- _What you will do_
The lines from the start of the data through the line with "hexagonal La3Pt2In3 [P-62m, No." are to be returned verbatim; all later lines are to be omitted.

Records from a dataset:
※

orthorhombic Ta3Nb2Au [Cmmm, No. 65] | r2SCAN meta-GGA | calculated band gap Eg: 0.00 eV
hexagonal La3Pt2In3 [P-62m, No. 189] | HSE12s | density of electronic states g(E) within roughly 0.4 eV on either side of the Fermi level: 0.542 states/eV per atom
Pb2SnS2Te [P-3m1], (10-10) surface, 7.4 Å film | HSE06 hybrid DFT | mean NN distance: 2.738 Å | extent of the slab's atomic coordinates along the surface normal: 5.994 Å | closest atom–atom distance: 2.617 Å
CoAs2O6 [P-31m], (10-11) surface, 9.1 Å film | EV93 (remark: not the ground state) | maximum local spin moment: 2.678 μB
theta-Al2Cu, (101)-oriented surface, 9.4 Å film | DFT (PBEsol) | density of electronic states g(E) within roughly 0.2 eV on either side of the Fermi level: 0.414 states/eV per atom
hexagonal IrAl2 [P-62m, No. 189], (10-10)-oriented surface, 18.4 Å film | HISS | electron work function: 4.86 eV
rutile MgF2 [P42/mnm], (001) surface, 13.8 Å film | TM (remark: doubtful: it includes the strain energy of another functional's geometry) | surface formation energy: 1.23 J/m²
rhombohedral La2AsTe [R-3m, No. 166] | OFR2 (remark: doubtful: it includes the strain energy of another functional's geometry) | formation energy: -1.80 eV/atom
rhombohedral Ti2Au2C [R-3m, No. 166] | DFT (PBEsol) | density of electronic states g(E) within roughly 0.2 eV on either side of the Fermi level: 0.469 states/eV per atom
GaAl4P2As3 [R3m], (11-20) surface, 7.9 Å film | HSE06 hybrid DFT | calculated band gap Eg: 1.85 eV
triclinic SrAs2SeS3 [P1, No. 1] | HSE06 hybrid DFT | calculated band gap Eg: 2.14 eV
La3Rh2In3 [P-1], neutral Rh vacancy, 32-atom cell | r2SCAN meta-GGA | density of electronic states g(E) within roughly 0.4 eV on either side of the Fermi level: 0.576 states/eV per atom
trigonal Ta2MoSe4Te2 [P3m1, No. 156] | rVV10 | density of electronic states g(E) within roughly 0.4 eV on either side of the Fermi level: 0.632 states/eV per atom
Y6Au5Sn [Cmmm], (010) surface, 22.8 Å film | r2SCAN+D3(BJ) | calculated band gap Eg: 0.00 eV
monoclinic BiRhBr6 [C2, No. 5], 2D slab, 3 layers | TM | valence band maximum below the vacuum level: 6.28 eV
monoclinic RuOsTe4 [P2/m, No. 10] | r2SCAN meta-GGA | a-axis lattice constant: 5.327 Å | lattice parameter b: 4.056 Å | length of lattice vector c: 6.439 Å | ρ: 9.568 g/cm^3 | mean NN distance: 2.640 Å | conventional unit-cell parameter β: 90.03 deg
Pd7Cu5 [C2/m], (100) surface, 7.2 Å film | DFT (PBEsol) (remark: doubtful: the cells may differ in a second way, such as a distortion that only some of them made, so their differences needn't come from the stated change) | surface formation energy: 1.82 J/m²
monoclinic Ca2Ge3O8 [C2/m, No. 12], (110)-oriented surface, 5.1 Å film | DFT-LDA (remark: doubtful: it includes the strain energy of another functional's geometry) | surface formation energy: 1.19 J/m²
tetragonal RhCo [I41/amd, No. 141], (100)-oriented surface, 3.6 Å film | r2SCAN meta-GGA | surface formation energy: 2.21 J/m²
monoclinic Sc3Bi2Se [C2/m, No. 12], neutral V(Se), 36-atom cell, from the pure elements | r2SCAN meta-GGA | formation energy: 4.67 eV
cubic TiTaNbIr [F-43m, No. 216], (110)-oriented surface, 13.4 Å film | HSE06 hybrid DFT | density of electronic states g(E) within roughly 0.2 eV on either side of the Fermi level: 0.668 states/eV per atom
hexagonal TiTaAlN [P-6m2, No. 187], (11-20)-oriented surface, 6.0 Å film | r2SCAN meta-GGA | electron work function: 3.57 eV
trigonal Zn3S2Se [P3m1, No. 156], (11-20)-oriented surface, 5.8 Å film | PBEsol+D3(BJ) (remark: doubtful: it includes the strain energy of another functional's geometry) | surface formation energy: 0.76 J/m²
layered perovskite Sr2TiO4, Ag(Ti), 1 in 5 | HSE06 hybrid DFT (remark: doubtful) | calculated max. energy gap near EF: 1.754 eV [observed: undoped Sr2TiO4 (Ruddlesden-Popper n=1 layered perovskite, tetragonal, I4/mmm): band gap 3.33 eV (powder, UV-Vis diffuse reflectance)]
wurtzite-derived BeSiN2, Cl(N) (site 1 of 2), 3.12% Cl | HSE06 hybrid DFT | calculated max. energy gap near EF: 3.445 eV | calculated energy separation between the highest filled and lowest empty states: 2.757 eV
tetragonal LaNb2Al4 [I4/mmm, No. 139], (100)-oriented surface, 10.5 Å film | HSE03 | calculated band gap Eg: 0.00 eV
Au4Ag5 [I4/mmm] | PET-OMat-S (machine-learned potential) (remark: without LO-TO splitting) | highest Γ-point phonon frequency: 141 cm-1
tetragonal Cd3Zn2S3Te2 [I-4m2, No. 119], (100)-oriented surface, 8.4 Å film | DFT-LDA | calculated band gap Eg: 1.00 eV
FeCo3Ni2 [C2/m], (100) surface, 10.4 Å film | r2SCAN meta-GGA | net spin moment: 1.64 μ_B/atom
orthorhombic ScNbPt2Sn2 [Pmn21, No. 31], (100)-oriented surface, 6.6 Å film | rev-vdW-DF2 | electron work function: 4.38 eV
AlB2-type MoB2, Se(B), 1 in 16 | r2SCAN meta-GGA | energy of substitution: 5.64 eV
cubic BaPdSi [P213, No. 198], (001)-oriented surface, 13.3 Å film | r2SCAN meta-GGA | surface formation energy: 0.97 J/m²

Calculated properties

compound & symmetry & system & method & remark & result & experiment \\
\hline
GaB2As3 & Imm2 & (100) surface, 7.2 Å film & r2SCAN & - & surface energy per unit area 0.93 J m⁻² & - \\
Mo4TaSc & F-43m & - & PBE & - & density of electronic states g(E) within roughly 0.4 eV on either side of the Fermi level 0.585 states/eV per atom & - \\
Nb2TiCN2 (10-10) surface & P-3m1 & thickness t = 5.4 Å & LDA & doubtful: it includes the strain energy of another functional's geometry & surface energy per unit area 2.99 J m⁻² & - \\
antifluorite SnMg2 & - & - & PET-OMat-S (machine-learned potential) & - & formation energy from the elements -0.18 eV/atom & formation enthalpy -78.4 kJ/mol \\
Cd5ZnMg2O8 & Pm & - & WC & doubtful: the gap is so narrow that the bands may be inverted & mh* (harmonic average over directions) 0.263 m_e & - \\
NbScSi2 & Pmc21 & - & MACE-MPA-0 (machine-learned potential) & - & arithmetic mean of the Voigt and Reuss shear moduli 87.75 GPa; Young's modulus (Voigt–Reuss–Hill average) 220.9 GPa & - \\
hcp Ni (10-10) surface & - & thickness t = 17.2 Å & PBE & - & average distance from each atom to its closest neighbor 2.460 Å; film thickness (nucleus to nucleus) 15.55 Å; shortest interatomic distance 2.409 Å & - \\
GdO & F-43m & - & PBE & not the ground state; doubtful & density of electronic states g(E) within roughly 0.2 eV on either side of the Fermi level 1.084 states/eV per atom; spin polarisation of the electronic states near the Fermi level -15.84 % & - \\
MoSSe & Cm & sheet, 2 layers & r2SCAN+D3(BJ) & doubtful & ionization energy 5.46 eV & - \\
TiGeSi & F222 & (110) surface, 6.4 Å film & PBE & - & surface energy per unit area 1.52 J m⁻² & - \\
α-GeSe & Pnma & - & rev-vdW-DF2 & - & a-axis lattice constant 11.12 Å; lattice parameter b 3.902 Å; lattice parameter c 4.361 Å; volumetric mass density 5.324 g/cc; average distance from each atom to its closest neighbor 2.577 Å; average interlayer spacing 5.558 Å & a = 4.44, b = 3.86, c = 10.81 Å (orthorhombic layered, on the paper's own axes), density 5.6 g/cm³ \\
Al3InPAs3 & Pm & point defect Al_P (q = 0), 32-atom supercell & LDA & doubtful: the moment doesn't fit the electron count, so bands are partly filled on this k-mesh & total spin moment per cell 1.877 μB; largest local magnetic moment (spin contribution) 0.589 μB & - \\
4Hc-TaSe2 & P63mc & - & PBE+D3(BJ) & - & cell volume per atom 21.0 Å³/atom & volume 21.75 Å³/atom (diffraction) \\
ZnHgBeTe3 (010) surface & Cm & thickness t = 8.5 Å & PW91 & - & calculated minimum direct band gap 1.598 eV & - \\
pyrite PtP2 (001) surface & - & thickness t = 5.7 Å & HSE06 & - & calculated band-gap energy 1.03 eV & - \\
Cs2FCl & R-3m & point defect V_F (q = 0), 28-atom supercell, -1.2% in-plane biaxial strain, (0001)-oriented in the ordered crystal's frame & PBEsol & - & mean outward relaxation of the nearest neighbours around the defect 0.172 Å; maximum host-atom displacement 0.185 Å & - \\
rhombohedral Ni3S2 (10-11) surface & - & thickness t = 12.2 Å & r2SCAN & doubtful: it includes the strain energy of another functional's geometry & surface energy per unit area 0.82 J m⁻² & - \\
theta-CuAl2 (101) surface & - & thickness t = 7.5 Å & PBE & - & density of electronic states g(E) within roughly 0.2 eV on either side of the Fermi level 0.360 states/eV per atom & - \\
Nb2Sn2S5Se3 & Cm & - & LDA & - & formation energy from the elements -0.76 eV/atom & - \\
NiRuGeSi & P21 & point defect Si_Ge (q = 0), 32-atom supercell & r2SCAN & - & mean outward relaxation of the nearest neighbours around the defect -0.033 Å; maximum host-atom displacement 0.077 Å & - \\
Cd3ZnSe4 & I-42m & two-dimensional crystal, 2 monolayers & PBE+D3(BJ) & - & average distance from each atom to its closest neighbor 2.623 Å; distance between the outermost atomic planes 7.903 Å; average interlayer spacing 4.868 Å & - \\
SiGeO4 & Cmmm & (100) surface, 6.1 Å film & PW91 & doubtful: it includes the strain energy of another functional's geometry & surface energy per unit area 0.78 J m⁻² & - \\
Fe3Ni2 & C2/m & - & PBEsol & - & a-axis lattice constant 11.49 Å; lattice parameter b 3.972 Å; lattice parameter c 2.421 Å; volumetric mass density 8.680 g/cc; average distance from each atom to its closest neighbor 2.399 Å; conventional-cell β 99.26 degrees & - \\
Pb2SeTe & R-3m & - & PBEsol & - & a-axis lattice constant 4.427 Å; lattice parameter c 21.67 Å; volumetric mass density 8.411 g/cc; average distance from each atom to its closest neighbor 3.097 Å; shortest interatomic distance 3.062 Å & - \\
Calculated properties

## lithiophilite (LMP)
r2SCAN+U, with HSE06's ε∞ results
highest vibration at Γ, with the longitudinal shift: 1167 cm⁻¹
static birefringence: 0.356

## Sc7V9O24 [P1]
r2SCAN+U, with HSE06's ε∞ results
highest vibration at Γ, with the longitudinal shift: 738 cm⁻¹

## TaOsTe4 [Pmn21]
Meep, on r2SCAN+rVV10 results
wire-grid extinction ratio at 248 nm: 34.6 dB
wire-grid transmittance at 248 nm: 45 %

## trigonal As2Se [No. 164]
r2SCAN+D4 results
density: 5.51 g/cm³
energy above competing phases: 30 meV/atom
states at Fermi level: 0.07 per eV per atom

## R-phase BFO
r2SCAN+U, at 0 K, by one route results
spontaneous polarisation: 103.8 μC/cm²
experiment: spontaneous polarisation = 100 μC/cm² (perovskite, R3c, remanent polarisation)

## CoIn8 [P-62m]
r²SCAN results
formation energy: 0.04 eV per atom

## orthorhombic Mg6Rh5Cu [No. 71]
r²SCAN results
product of λ and the phonons' mean square energy: 67 meV²
logarithmic mean energy of the phonons that couple in r2SCAN, with any correction for spin-orbit coupling: 14.9 meV

## orthorhombic Cs2Cu2ZrS4 [No. 21]
Boltzmann equation in r2SCAN+rVV10 results
share of the lattice thermal conductivity that is tunnelling between modes in r2SCAN with dispersion forces at 300 K: 8.20 %
ratio of the best direction's lattice thermal conductivity to the worst's at 300 K by the Boltzmann equation in r2SCAN: 1.46
lattice thermal conductivity in its worst direction at 300 K by the Boltzmann equation in r2SCAN: 1.10 W/(m K)
mean width of the phonons, as a share of their frequency, in r2SCAN with dispersion forces at 300 K: 4.4 %
mean lattice thermal conductivity at 300 K by the Boltzmann equation in r2SCAN: 1.43 W/(m K)

## monoclinic CuFeO3 [No. 10]
r2SCAN+U results
density: 5.50 g/cm³
energy above competing phases: 106 meV/atom

## monoclinic NaCr2Te4 [No. 10], gap: HSE06, wavelength: 248, period: 100, width: 30, height: 150
an index that was given by hand results
remark: with an index that was given by hand
wire-grid extinction ratio at 248 nm: 22.1 dB
wire-grid transmittance at 248 nm: 44 %
film's refractive index n at 248 nm: 1.64
film's extinction coefficient k at 248 nm: 1.92

## monoclinic Ag2HgSiTe3S [No. 8]
HSE06 results
theoretical least direct gap: 1.12 eV

## cubic MgSc2Te4 [No. 227]
r2SCAN+rVV10 results
magnetic moment: 0.00 μB per atom

## triclinic Cd2B2O5 (cadmium pyroborate) [No. 2]
HSE06 results
magnetic moment: 0.00 μB per atom

## tetragonal Bi2OSe2 [No. 129]
r2SCAN+rVV10 results
shear modulus: 25 GPa
Young's modulus: 66 GPa

## cubic GdNi7O12 [No. 204]
r2SCAN+DMFT at 600 K with no U on the anions, paramagnetic, from the conductivity under 0.5 eV results
plasma energy of the conductivity under 0.5 eV by DMFT: 3.12 eV

## langbeinite-type Na2Mg2(SO4)3
r²SCAN results
volume: 12.4 Å³ per atom

## rhombohedral LiScO2 (lithium scandate) [No. 166]
r²SCAN results
lattice thermal conductivity along a at 300 K by the Boltzmann equation in r2SCAN: 6.03 W/(m K)
lattice thermal conductivity along b at 300 K by the Boltzmann equation in r2SCAN: 6.03 W/(m K)
lattice thermal conductivity along c at 300 K by the Boltzmann equation in r2SCAN: 3.65 W/(m K)
free path beyond which half of the heat is carried at 300 K by the Boltzmann equation in r2SCAN: 6.0 nm
mean lattice thermal conductivity with one isotope of each element at 300 K by the Boltzmann equation in r2SCAN: 5.26 W/(m K)
share of the heat-carrying phonons' scattering that is by four-phonon collisions at 300 K by the Boltzmann equation in r2SCAN: 26.0 %

## KMn3O6 [Cm]
r2SCAN+U results
largest atomic moment: 3.35 μB
magnetisation: 0.00 T
lead of parallel spins over the best other order: -8 meV per magnetic atom

## monoclinic Ag2NiF6 [No. 14]
r²SCAN results
magnetic moment: 0.00 μB per atom

## triclinic BaGa2SiS6 [No. 1]
HSE06 results
formation energy: -1.17 eV per atom

## Mn3OF5 [C2/m]
r2SCAN+U results
volume: 12.5 Å³ per atom

## MgHg2Te3 [Cc], temperature: 300, mass of: Hg, mass: 112.4
Boltzmann equation in r2SCAN+rVV10, with Hg's mass set to 112.4 results
share of the heat-carrying phonons' scattering that is by four-phonon collisions at 300 K by the Boltzmann equation in r2SCAN, with one element's mass changed: 36.4 %
free path beyond which half of the heat is carried at 300 K by the Boltzmann equation in r2SCAN, with one element's mass changed: 14.2 nm
lattice thermal conductivity along a at 300 K by the Boltzmann equation in r2SCAN, with one element's mass changed: 0.59 W/(m K)
lattice thermal conductivity along b at 300 K by the Boltzmann equation in r2SCAN, with one element's mass changed: 0.55 W/(m K)
lattice thermal conductivity along c at 300 K by the Boltzmann equation in r2SCAN, with one element's mass changed: 0.60 W/(m K)

## Ba2BiNbO6 [R-3]
the Wannier-Mott model (on r2SCAN's masses and permittivity) results
binding energy of the exciton by the Wannier-Mott model: 0.104 eV
radius of the exciton by the Wannier-Mott model: 12.6 Å

## tetragonal AgReF6 [No. 132]
r²SCAN results
formation energy: -2.09 eV per atom

## Nb12GaSn3 [Pmmm]
r2SCAN, from the Fermi surface results
mean plasma frequency: 3.04 eV

## grossite CA2
HSE06 results
formation energy: -3.17 eV per atom
experiment: formation enthalpy = -3999 kJ/mol (grossite, 298 K)

## monoclinic PbCu2O2 [No. 15], temperature: 900, bands: hse06, carriers: holes, doping: 19
r2SCAN's bands fitted to HSE06's (with spin-orbit coupling) results
band gap of the bands used, in HSE06 with spin-orbit coupling: 1.72 eV

## monoclinic CaLaCoNbO6 [No. 7]
r²SCAN results
magnetic moment: 0.00 μB per atom

## NiVF6 [R-3]
HSE06 results
birefringence at 193 nm on HSE06's bands: 0.251
refractive index at 193 nm on HSE06's bands: 1.97

## InGa2Te3 [C2/m]
r2SCAN+rVV10 results
lattice thermal conductivity in its best direction at 300 K by the Boltzmann equation in r2SCAN: 7.62 W/(m K)

## rhombohedral LiSbTeO6 [No. 146], temperature: 300
derived from AMSET without the carriers' screening of phonons (r2SCAN's bands fitted to HSE06's, with spin-orbit coupling), and from the phonons' Boltzmann equation (r2SCAN) results
peak figure of merit with electrons at 600 K for the lattice scaled from 300 K: 0.013

## tetragonal Sr3Al2O6 (tristrontium aluminate) [No. 139]
r2SCAN+rVV10 results
formation energy: -3.24 eV per atom
experiment: Sr3Al2O6 (Pa-3): formation enthalpy = -3544.7 kJ/mol (298 K)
Q: What does PBEsol ΔSCF on r²SCAN+rVV10 geometries give for a C atom (in a molecule with no bond to the surface; bonded to 3 H and C; one of 3 alike) of intact adsorbed (3-aminopropyl)triethoxysilane on OH-terminated α-cristobalite SiO2(101) bearing 4.9 single Si–OH groups per square nanometer (0.61 nm⁻² coverage) (remark: not checked against measurements)?
A: The core-level C 1s binding-energy shift (relative to C bonded to 3 H and C in gaseous APTES) is -0.13 eV.

Q: What does rev-vdW-DF2 give for orthorhombic WO2 (remark: not checked against measurements)?
A: The formation free energy at 200 °C including harmonic vibrational contributions, with solid W and O2 gas at 1 bar as reference states is -1.759 eV/atom, the formation free energy at 300 °C including harmonic vibrational contributions, with solid W and O2 gas at 1 bar as reference states is -1.696 eV/atom and the formation free energy at 400 °C including harmonic vibrational contributions, with solid W and O2 gas at 1 bar as reference states is -1.633 eV/atom.

Q: What does rev-vdW-DF2//r²SCAN+rVV10 give for the reaction Hf(OCH3)2* + CH3OH(g) → Hf(OCH3)3* + H* (on O) at a top Hf atom (originally bonded to 5 O) on a-HfO2 surface, no adsorbates (surface area of 1.19 nm² per cell) (remark: not checked against measurements; a state may be metastable; one patch of a glass that a learned potential made)?
A: The reaction energy for uptake of the ligand is -0.73 eV.

Q: What does PBE0-D3(BJ) give for gaseous Si(NMe2)3(OtBu)?
A: The μ is 0.88 D, the HOMO level is -5.81 eV, the computed frontier orbital energy gap is 5.56 eV, the E_ZPE is 987.8 kJ mol⁻¹, the standard molar entropy at 298 K is 613 J/(mol K) and the harmonic IR peak position of the most intense band is 1026 1/cm.

Q: What does r²SCAN with semicore states give for an O atom (bonded to 1 In, 1 Ga and 1 Zn at 1.78 to 2.31 Å) in low-density a-InGaZnO4 (ρ = 5.24 g/cm³) (undefected host, quenched structure no. 4) (remark: such values missed their lab check; a learned potential made the glass)?
A: The NQCC C_Q for ¹⁷O is 5.12 MHz.

Task: estimate the rev-vdW-DF2 result for the reaction Ru(cyclo[CH2CHCHCHCHCH])* → Ru* + cyclo[CH2CHCHCHCHCH]* on Al-terminated RuAl(100) (remark: DFT didn't follow the whole path).
Answer: Ru-C separation at the saddle point for the dissociating bond 3.21 Å, rigid-slab imaginary frequency at the first-order saddle point, given as a positive number 76 1/cm, net atomic Bader charges summed over the adsorbate in the transition state -3.37 e and zero-point energy correction to the forward activation energy -0.08 eV

Task: estimate the ωB97M-V//ωB97X-D3(BJ) result for the dissociation of gaseous AlFCl⁺ into AlF and Cl⁺ (remark: not checked against measurements).
Answer: reaction energy for dissociation at 0 K 7.59 eV

Task: estimate the PBE0-D3(BJ)/SMD//B3LYP-D4 result for the scission of the Si-N bond of Si(NH2)2F-NHSiH3 (a Si3N4 model cluster) by HF2⁻ in aqueous solution (no further explicit waters, etchant at 1 mol/L, associative path) (remark: this method missed its lab check; probably overstates the barrier, as another protonated group would leave first; with so few waters the separated reactants lie too high, so the etchant seems too reactive; ωB97M-V's Si-N barriers are far below those from measured etch rates).
Answer: free energy of activation ΔG_act (25 °C, max. rise from reactants or any prior minimum, even off-path) 56.3 kJ mol⁻¹ and log10(k_Eyring/s⁻¹) per bond at 25 °C with 1 mol/L etchant 2.9

Q: What does r²SCAN+rVV10//rev-vdW-DF2 give for the sublimation 1/2 Ir2(C3H3N2)2(CO)4(s) → IrC5H3N2O2(g) (C3H3N2 has SMILES c1cn[n-]c1) (molecular crystal, space group Pnma, 4 formula units per primitive cell, hypothetical packing copied from the Rh analogue) (remark: the same calculation in rev-vdW-DF2 missed its lab check on differences between like compounds)?
A: The vibrationless sublimation energy Δ_subE at 0 K is 207.2 kJ mol⁻¹ and the enthalpy of sublimation at 298 K, estimated as the static sublimation energy minus 2RT is 202.2 kJ mol⁻¹.

Task: estimate the transition-state theory on r²SCAN+rVV10 result for the reaction Si-O + HF → Si-F + H-O of one molecule with one Si-O bond in SiOₓ (amorphous, x = 1.5, cell formula Si44O66) (at one Si–O bond taken as typical, 1.63 Å long and at 137° to the leaving atom's other bond, attacked Si coordinated to 3 O and 1 Si, leaving O to 2 Si) (remark: not checked against measurements; the glass is a bond-switching model; no tunnelling or back reaction).
Answer: base-10 logarithm of the ZPE-inclusive rate prefactor in s⁻¹ at 900 °C 11.9

Task: estimate the DFT-r2SCAN result for the N-F pair (N_C–F_i) in 4H-SiC (minimum-energy configuration at every charge state) (remark: the pair may not be bound; its two charges lie on unlike sites or axes; one charge would lose its carrier to a band; not checked against measurements).
Answer: trap level Et − Ev (2+/0) -0.02 eV, pressure derivative of the (+2/0) level position above the valence-band maximum -4 meV/GPa and d[EC − ε(+2/0)]/dP 7 meV/GPa

Task: estimate the DFT-PBEsol result for a Cd atom occupying a Zn lattice site in ZnTe (neutral charge state) (remark: a lower structure may have been missed; this charge state may not be the stable one).
Answer: direction-independent on-site spring constant k of cadmium 5.7 eV/Å²

Q: What does RPBE on rescaled r²SCAN geometries give for a free-standing 0.58 nm diameter [010] nanowire of IrSi in Pnma (6 atoms per repeat, as Ir3Si3, 300 K, current along the wire) (remark: not checked against measurements; its moments gain little, and may vanish with more k-points)?
A: The ballistic conductance Gb is 1.91 G₀, the area-specific ballistic conductance G_bal/A is 0.555 ×10¹⁵ S/m², the Sharvin conductance per unit area relative to the bulk value is 0.821, the (σ/τ)/(σ/τ)_bulk at equal constant τ is 0.634 and the ratio of majority-spin to total ballistic conductance is 50 %.

Task: estimate the r²SCAN+rVV10 result for the reaction [C2H2N3]* + Mo(CO)6 → [C2H2N3]Mo(CO)5* + CO at a full inhibitor layer of 1,2,4-triazole (bound by triazole + NH2* → C2H2N3* + NH3; 3.4 per nm²) on amorphous Si3N4 with 4.3×10¹⁴ cm⁻² NH2 and 4.3×10¹⁴ cm⁻² NH (A = 1.16 nm² per cell) (remark: one patch of a glass that a learned potential made; the slab has a lower form).
Answer: dTS(Mo–N), reacting atoms 2.85 Å and dTS(Mo–C), reacting atoms 2.85 Å

Q: What does ωB97M-V//ωB97X-D3(BJ) give for the gas-phase reaction Hf(CH3)2Cp2 + cyclo[CH2SiH2CH2SiH2] → Hf(CH2SiH2CH2SiH2CH3)(CH3)Cp2 (second reactant: a molecular model of a carbosilane ring of two Si; surface modeled: a low-k organosilicate) (remark: another of the model's groups binds in the highest saddle, which may lie too low)?
A: The ratio of the Eckart tunneling-corrected to the uncorrected rate constant for the highest TS at 100 °C is 1, the ratio of the Eckart tunneling-corrected to the uncorrected rate constant for the highest TS at 200 °C is 1, the ratio of the Eckart tunneling-corrected to the uncorrected rate constant for the highest TS at 300 °C is 1 and the ratio of the Eckart tunneling-corrected to the uncorrected rate constant for the highest TS at 400 °C is 1.

Task: estimate the ωB97M-V//ωB97X-D3(BJ) result for the gas-phase dissociation InMe(NH3)⁺ → In(NH3)⁺ + CH3 (remark: not checked against measurements).
Answer: reaction energy for dissociation at 0 K 0.63 eV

※

- _Written solution_
orthorhombic Ta3Nb2Au [Cmmm, No. 65] | r2SCAN meta-GGA | calculated band gap Eg: 0.00 eV
hexagonal La3Pt2In3 [P-62m, No. 189] | HSE12s | density of electronic states g(E) within roughly 0.4 eV on either side of the Fermi level: 0.542 states/eV per atom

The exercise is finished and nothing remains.